During the store tour of locked-up products, Scott Glenn, who is vice president of asset protection for Home Depot nationally, told the congresspeople that ORC is “costing us a couple of billion dollars” with only 5% of those products being recovered.
He associates the rise in crime with not enough legal repercussions for thieves and third-party online marketplaces that allow anonymous sales.
“This is basically theft for greed, not theft for need,” Glenn said during the roundtable. “These crimes are linked to other broader crimes such as gun running, drug trafficking, and human trafficking.”
Several of these crimes involve groups of people, typically not native to the area, that organize the escape and sell the goods online, at swap meets, and sometimes even outside the store they stole from, according to Raul O. Aguilar with Homeland Security.
He added during the roundtable that “Operation Boiling Point” was established in late 2021 to combat ORC, which initiated 119 criminal arrests, 71 indictments, and $6 million worth of recovery stolen goods in FY 2022.
Prosecuting related cases can take from a couple of months to a couple of years, Clark County District Attorney Steve Wolfson says, depending on if the suspect is kept in detainment.

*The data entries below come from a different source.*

Computed properties of Pt7In (Fm-3m)

The starting structure is a calculated one from the Alexandria database (agm003264677).

Structure relaxed by r2SCAN in our DFT code. Relaxed separately: the hybrid HSE06 (our DFT code) and PBEsol (our DFT code).

Computing times, on virtual CPUs of a shared AMD EPYC server
Method | k-points | One run
r2SCAN (our DFT code) | 8×8×8 | 35 s on 1 CPU
PBEsol (our DFT code) | 8×8×8 | 21 s on 1 CPU
LAK (VASP) | 8×8×8 | not given
HSE06 (our DFT code) | 7×7×7 | 33 s on 8 CPUs
One run is the wall time to compute the 8-atom cell from scratch, at fixed geometry with those k-points, plus any analysis of its bands, orbitals and charges, which differs between methods.

The resistivity is only the part that phonons cause in a perfect, ordered crystal, by the Boltzmann equation with harmonic phonons and no thermal expansion. In tests, half of 74 compounds measured 1.1 to 2 times r2SCAN's value, or 1.2 to 2.1 times PBEsol's, in part from their defects. A quarter measured more, carbides often several times as much, and a few about a third less than was computed. Spin-orbit coupling is left out, and can matter with Pt: in tests with Ta, W, Re, Ir and Pt, leaving it out put the resistivity 4 to 36% low. HSE06 tends to make a metal's bands too wide and its moments too large, so a GGA is often nearer to measurement.

The crystal is cubic (Fm-3m). Its primitive cell in extended XYZ format, in Å:
8
Lattice="0 3.976 3.976 3.976 0 3.976 3.976 3.976 0" pbc="T T T"
In 3.976 3.976 3.976
Pt 0 0 0
Pt 0 1.988 1.988
Pt 1.988 3.976 1.988
Pt 3.976 1.988 1.988
Pt 1.988 0 1.988
Pt 1.988 1.988 3.976
Pt 1.988 1.988 0

Method | Formation energy (eV/atom) | Volume per atom (Å³) | Resistivity from phonons at 300 K (mean over directions), in μΩ cm | Bulk modulus (GPa)
r2SCAN | −0.217 | 15.71 | 15.7 | n/a
HSE06 | −0.260 | 15.60 | n/a | 246
PBEsol | −0.185 | 15.46 | 13.6 | 258

It has no band gap in r2SCAN, and the states at the Fermi level are mainly Pt d. It has none in HSE06 either.

At 0 K, r2SCAN finds no imaginary vibration in a supercell of 64 atoms.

“We have some judges that provide pretty low bails, and that’s a challenge because if somebody’s out of custody, it’s called ‘delay, delay, delay’,” Wolfson said during the roundtable.
Now, lawmakers are awaiting action on HR 895, or the Combating Organized Retail Crime Act introduced in February 2023.
If passed, sponsors say the bill would strengthen federal coordination during these investigations, make ORC a federal offense, and heighten penalties in hopes it will deter the crime.
“It’s really focused on those that are the middleman,” Nevada Senator Catherine Cortez Masto said during the roundtable. “We can utilize an aggregate of $5,000 or more to actually, at a federal level, prosecute.”
As that bill awaits its first hearing, Las Vegas police say, locally, they’re targeting those purposefully buying stolen goods to resell.
Deputy Chief of Metro Police’s Investigative Services Division Nick Farese says the Organized Retail Crime Section established two months ago has already recovered $3 million worth of stolen goods.
“We’re going after the comprehensively organized retail theft groups, that, they hit Home Depot one day and they hit Lowes another day,” Farese said during the roundtable. “If you eradicate the fences, then these boosters or thieves, no matter what level they’re at, they have no place to fence their merchandise to get money.”
The Combating Organized Retail Crime Act of 2023 is before the Judiciary Committee with 60 co-sponsors split almost evenly between Democrats and Republicans.
No date has been set yet for its first hearing.